The first interview for the first position (an Audio DSP Software Engineer role) was a technical phone interview with one of their engineers. First of all, my interviewer was late to the call by 40 minutes. He at least let me know that he'd be about 15 mins late over an email, but then he still didn't call me for another 25 minutes. That was already a red flag for me. In the interview, he asked me really detailed questions on C, such as what sizeof() would return when used on a struct that he gave me the definition for (I had to keep in mind the rules of byte padding in structs, which I did not remember clearly at the time). He then proceeded to ask me questions regarding multi-threading and critical sections. I thought the interview had gone alright, and he had at least promised me that I'd hear back soon. That did not happen.
I ended up having to ping my HR contact for this position a few weeks later, and still no response. A month after that first interview, I ping my HR contact again, and instead of getting yes/no on whether I'd be moving forward, she asks if I'd be interested in interviewing for a separate position (Computer Vision Software Engineer), also in San Diego. I agree, thinking the first step would be a phone interview like the first position, and give her my availability for the following few days. However, instead of a phone screen, they wanted to schedule a full-on virtual on-site interview with 3 separate panels. WITH ONLY 24 HOURS' NOTICE. I ask if I can push the interview back to the following week, but they refused, and so I begrudgingly went through the virtual interview the next day.

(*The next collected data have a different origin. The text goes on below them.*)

First-principles data

Task: estimate the r2SCAN result for bulk SiGe (F-43m) in which 3.12% of the silicon sites are occupied by lead (impurity density 7.3×10²⁰ cm⁻³) (non-SOC calculation, ordered alloy host at its undoped r2SCAN lattice constants, periodic neutral impurity array) (remark: not checked against measurements).
Answer: calculated undoped host band gap 0.774 eV and calculated HOMO–LUMO gap of the doped supercell over the sampled k-points 0.710 eV

Q: What does HSE06 on r2SCAN geometries give for Sb-doped InGaZnO₄ (R3m, 25% of Ga sites substituted, 3.1×10²¹ cm⁻³) (periodically doped crystal, Ga and Zn segregated by layer, neutral dopants, cell held at the pristine r2SCAN size and shape, no spin-orbit interaction) (remark: not checked against measurements)?
A: The calculated undoped host band gap is 2.996 eV and the calculated HOMO–LUMO gap of the doped supercell over the sampled k-points is 1.758 eV.

Task: estimate the TASK on r2SCAN geometries result for the P-4m2 phase of Si₃Ge with tellurium substituted for 2.08% of its germanium atoms (2.5×10²⁰ dopants per cm³) (non-SOC calculation, ordered alloy host at its undoped r2SCAN lattice constants, periodic neutral impurity array) (remark: not checked against measurements).
Answer: calculated undoped host band gap 0.756 eV

Q: What does TASK on r2SCAN geometries give for 4H-SiC (P63mc) with Sb on 0.781% of the Si sites (3.8×10²⁰ cm⁻³) (periodic array of neutral dopants, site beside 4 C (hexagonal), at the undoped r2SCAN lattice, site symmetry 3m, no spin-orbit coupling) (remark: not checked against measurements)?
A: The calculated undoped host band gap is 2.955 eV.

Task: estimate the HSE06 on r2SCAN geometries result for Ga-doped In₂O₃ (Ia-3, 9.5×10²⁰ cm⁻³, 3.12% of In sites substituted) (periodic neutral impurity centers of point group -3, first coordination shell of 6 O, pristine r2SCAN lattice vectors, non-SOC calculation) (remark: not checked against measurements).
Answer: calculated undoped host band gap 2.587 eV

Task: estimate the r2SCAN result for antimony-doped 4H-SiC (P6_3mc) containing 1.3×10²¹ cm⁻³ of substitutional Sb_C (2.78% of that sublattice) (periodic supercell, dopant charge state q = 0, h site next to 4 Si, undoped r2SCAN cell parameters, site point group 3m, SOC not included) (remark: not checked against measurements).
Answer: calculated undoped host band gap 2.605 eV

Q: What does HSE06 on r2SCAN geometries give for 3C-SiC:B (F-43m, [B] = 1.5×10²¹ cm⁻³, 3.12% of C sites) (non-SOC calculation, ordered array of neutral impurities, host at its undoped r2SCAN lattice constants) (remark: not checked against measurements)?
A: The calculated undoped host band gap is 2.223 eV.

Task: estimate the HSE06 on r2SCAN geometries result for monoclinic β-Ga₂O₃ (C2/m) with 4.17% of the Ga atoms replaced by Nb (1.6×10²¹ cm⁻³) (neutral dopants periodically arranged on Cs sites with 6-fold oxygen coordination, undoped lattice constants from r2SCAN, SOC omitted) (remark: not checked against measurements).
Answer: calculated undoped host band gap 4.149 eV

Q: What does r2SCAN give for Cd-doped ZnO (P63mc, 6.25% of Zn sites substituted, 2.6×10²¹ cm⁻³) (non-SOC calculation, ordered array of neutral impurities, host at its undoped r2SCAN lattice constants) (remark: not checked against measurements)?
A: The calculated undoped host band gap is 1.232 eV and the calculated HOMO–LUMO gap of the doped supercell over the sampled k-points is 1.115 eV.

Q: What does r2SCAN give for the P-4m2 phase of Si₃Ge with gallium substituted for 2.08% of its germanium atoms (2.5×10²⁰ dopants per cm³) (non-SOC calculation, ordered alloy host at its undoped r2SCAN lattice constants, periodic neutral impurity array) (remark: not checked against measurements)?
A: The calculated undoped host band gap is 0.553 eV.

Q: What does TASK on r2SCAN geometries give for Ge:B (Fd-3m, [B] = 8.1×10²⁰ cm⁻³, 1.85% of Ge sites) (periodically doped with neutral impurities, r2SCAN cell parameters from before doping, excluding SOC, CB edge read at the L point) (remark: not checked against measurements; the band edge that is followed isn't the host's outermost in this method)?
A: The calculated undoped host band gap is 0.785 eV.

Q: What does LAK on r2SCAN geometries give for SiGe (F-43m) with P on 3.12% of the Si sites (7.3×10²⁰ cm⁻³) (ordered alloy, periodic array of neutral dopants, at the undoped r2SCAN lattice, no spin-orbit coupling) (remark: not checked against measurements)?
A: The calculated undoped host band gap is 1.112 eV.

Task: estimate the LAK on r2SCAN geometries result for monoclinic β-Ga₂O₃ (C2/m) with 8.33% of the Ga atoms replaced by Hf (3.2×10²¹ cm⁻³) (neutral dopant in a periodic supercell, site coordinated by 6 O, undoped r2SCAN lattice parameters, without SOC) (remark: not checked against measurements).
Answer: calculated undoped host band gap 3.246 eV

Q: What does HSE06 on r2SCAN geometries give for monoclinic β-Ga₂O₃ (C2/m) with 8.33% of the Ga atoms replaced by Sb (3.2×10²¹ cm⁻³) (neutral dopants periodically arranged on Cs sites with 6-fold oxygen coordination, undoped lattice constants from r2SCAN, SOC omitted) (remark: not checked against measurements)?
A: The calculated undoped host band gap is 4.151 eV and the calculated HOMO–LUMO gap of the doped supercell over the sampled k-points is 2.315 eV.

Q: What does r2SCAN give for As-substituted Si (Fd-3m, dopant site fraction 3.12%, dopant density 1.5×10²¹ cm⁻³) (non-SOC calculation, ordered array of neutral impurities, host at its undoped r2SCAN lattice constants) (remark: not checked against measurements)?
A: The calculated undoped host band gap is 0.779 eV.

Q: What does TASK on r2SCAN geometries give for InGaZnO4 (R3m) with Be on 25% of the Zn sites (3.1×10²¹ cm⁻³) (crystal with Ga and Zn in separate layers, periodic array of neutral dopants, at the undoped r2SCAN lattice, no spin-orbit coupling) (remark: not checked against measurements)?
A: The calculated undoped host band gap is 2.669 eV and the calculated HOMO–LUMO gap of the doped supercell over the sampled k-points is 2.881 eV.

DFT results

Q: What does PBE give for BaCaZr2O6 in P4/mmm (at 12 GPa)?
A: The CBM effective mass is 0.49 m_0.

Task: estimate the r2SCAN result for Mo in Im-3m.
Answer: C44 107.3 GPa, ν_H 0.297, longitudinal wave velocity of the polycrystalline aggregate 6.611 km s⁻¹, polycrystalline transverse sound velocity 3.549 km s⁻¹ and Debye temperature Θ_D from the average sound velocity 471.2 K
As measured, Mo (Im-3m) has a C44 of 110 GPa (bcc), a Poisson's ratio of 0.31 (polycrystal, arc-cast), a longitudinal speed of sound of 6.3 km/s, a transverse speed of sound of 3497 m/s, or 3.497 km/s (bcc, polycrystal) and a Debye temperature of 460 K (calorimetric, natural isotopic composition).

Task: estimate the vdW-DF result for CaZrCSe in P3m1 (remark: doubtful).
Answer: orientationally averaged effective hole mass (harmonic average) 2.179 m_0

Task: estimate the PBEsol result for Pb₂ZrTiO₆ in P4mm.
Answer: orientationally averaged effective hole mass (harmonic average) 0.512 m_0

Q: What does PBEsol give for MnFePtCo in P4mm (ε = -4.5% along [001], all other strain components zero)?
A: The magnetization M is 2.12 μ_B/atom.

Task: estimate the Tersoff (force field) result for 24R-SiC ((0001) biaxial strain, ε = +1%).
Answer: ΔE vs. the undeformed cell 3.753 meV atom⁻¹ and mean in-plane stress (negative in compression) 5.702 GPa

Task: estimate the GW (G₀W₀@PBE) result for 4H-GeC in P6₃mc ((0001) biaxial strain, ε = +1%).
Answer: theoretical minimum direct energy gap 3.785 eV

Q: What does PET-OMat-S+D3(BJ) (machine-learned potential) give for ZnTiO₃ in Pna2₁?
A: The average volume per atom is 10.1 Å3/atom.

Q: What does r2SCAN give for hexagonal GaN ((101̄0) biaxial strain, ε_∥ = +2.4%, ε_⊥ = 0)?
A: The theoretical bandgap energy is 1.67 eV.
In the lab, unstrained GaN (2H, P63mc) shows a band gap of 3.4 eV.

Task: estimate the PBEsol result for ordered Si₂.₅Ge₀.₅C₂ in P3m1.
Answer: average volume per atom 12.3 Å3/atom

Q: What does LDA give for ScNbO4 in P-4m2 (at 6 GPa)?
A: The theoretical bandgap energy is 1.72 eV.
In the lab, ScNbO4 (monoclinic wolframite-type, P2/c) at ambient pressure shows a band gap of 4.8 eV (powder, UV-vis diffuse reflectance).

Task: estimate the revTPSS result for HfSSe in R3m (remark: doubtful: it includes the strain energy of another functional's geometry).
Answer: formation energy per atom -1.30 eV per atom

Task: estimate the HSEsol result for NiGeSe₂ in P4mm (cell parameters taken from PbGeSe₂).
Answer: magnetization M 0.17 μ_B/atom

Task: estimate the rVV10 result for Hg2Cd in I4/mmm.
Answer: average volume per atom 25.6 Å3/atom

Task: estimate the PBEsol result for BaSrTi₂O₆ in Fm3̄m ((001) biaxial strain, ε = +1.5%).
Answer: ΔE vs. the undeformed cell 5.877 meV atom⁻¹ and mean in-plane stress (negative in compression) 5.113 GPa

Task: estimate the PBE result for rutile SnO2 in P42/mnm (+1.5% biaxial strain in the (001) plane).
Answer: average volume per atom 12.8 Å3/atom
As measured, unstrained SnO2 (P42/mnm) has a volume of 11.92 Å³/atom (diffraction).

Q: What does LDA give for ScIn₂B₃N₆ in P31m?
A: The CBM effective mass is 0.53 m_0.

Task: estimate the LDA result for Ir₂NiCuAl₄ in Cmmm (-1.2% uniaxial strain parallel to [010]).
Answer: density of states N(E) averaged over approximately E_F ± 0.2 eV 0.275 states/eV per atom, ΔE vs. the undeformed cell 0.645 meV atom⁻¹ and uniaxial tensile stress (negative in compression) -1.865 GPa

Task: estimate the PBE result for B₂NP in R3m ((0001) biaxial strain, ε_∥ = +2%, ε_⊥ = 0).
Answer: ΔE vs. the undeformed cell 11.14 meV atom⁻¹ and mean in-plane stress (negative in compression) 9.635 GPa

Q: What does PBE give for HfMoN₂ in P3̄m1 ((112̄0) biaxial strain, ε = +2%)?
A: The out-of-plane strain normal to (112̄0) is -1.294 %.

Task: estimate the PBEsol result for RuCoPdSi₆ in Imm2.
Answer: average volume per atom 14.2 Å3/atom

Q: What does optB88-vdW give for NaZn2In2 in I4/mmm?
A: The density of states N(E) averaged over approximately E_F ± 0.2 eV is 0.329 states/eV per atom.

Q: What does GLLB-SC give for Ba₃AsPO₈ in R3m (+4.5% uniaxial strain parallel to [0001]) (remark: doubtful)?
A: The orientationally averaged effective hole mass (harmonic average) is 3.470 m_0.

Q: What does PBEsol give for Co₂PdNi₂ in R3̄m ((0001) biaxial strain, ε = -1%)?
A: The density of states N(E) averaged over approximately E_F ± 0.2 eV is 1.200 states/eV per atom, the electron spin polarization in an energy window around E_F is -71.94 %, the maximum site-projected spin moment is 1.747 Bohr magnetons, the ΔE vs. the undeformed cell is 3.384 meV atom⁻¹ and the mean in-plane stress (negative in compression) is -4.929 GPa.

The first 2 rounds of interviews were fine, and the interviewers were pretty friendly. Despite the role being a Computer Vision one, there were surprisingly few questions on CV concepts, which worked in my favor since I have little experience in that area. Most of the questions were about embedded software engineering concepts or OS concepts. However, my last interviewer, who was only supposed to ask me questions for 45 mins, ended up taking OVER 2 HOURS, and just kept asking me such a wide range of questions from fundamentl C concepts to algorithms to OS multi-threading concepts. One question he asked was how to detect a loop within a Linked-List; luckily, I had encountered that same question before in a previous interview years ago, so I knew to suggest using Floyd's cycle detection algorithm, and how to implement it. However, strangely, he asked what other solutions I could use that may not be as optimal. I suppose he was trying to gauge how I think about a problem, but it was still strange for him to ask for a non-optimal solution.
After the interview, I felt I had done pretty good for just 24 hours' notice and almost no time to prepare (since I still had to work), and was told that I would hear back in 2 weeks. Of course that was also not the case, and I kept pinging my HR contact. They finally got back to me almost a month after that interview, just sending me what looked like an automated rejection letter.
This was a very messy and unorganized process, and my overall interview experience with them was pretty negative. I won't be applying to Qualcomm again for at least a few years after this.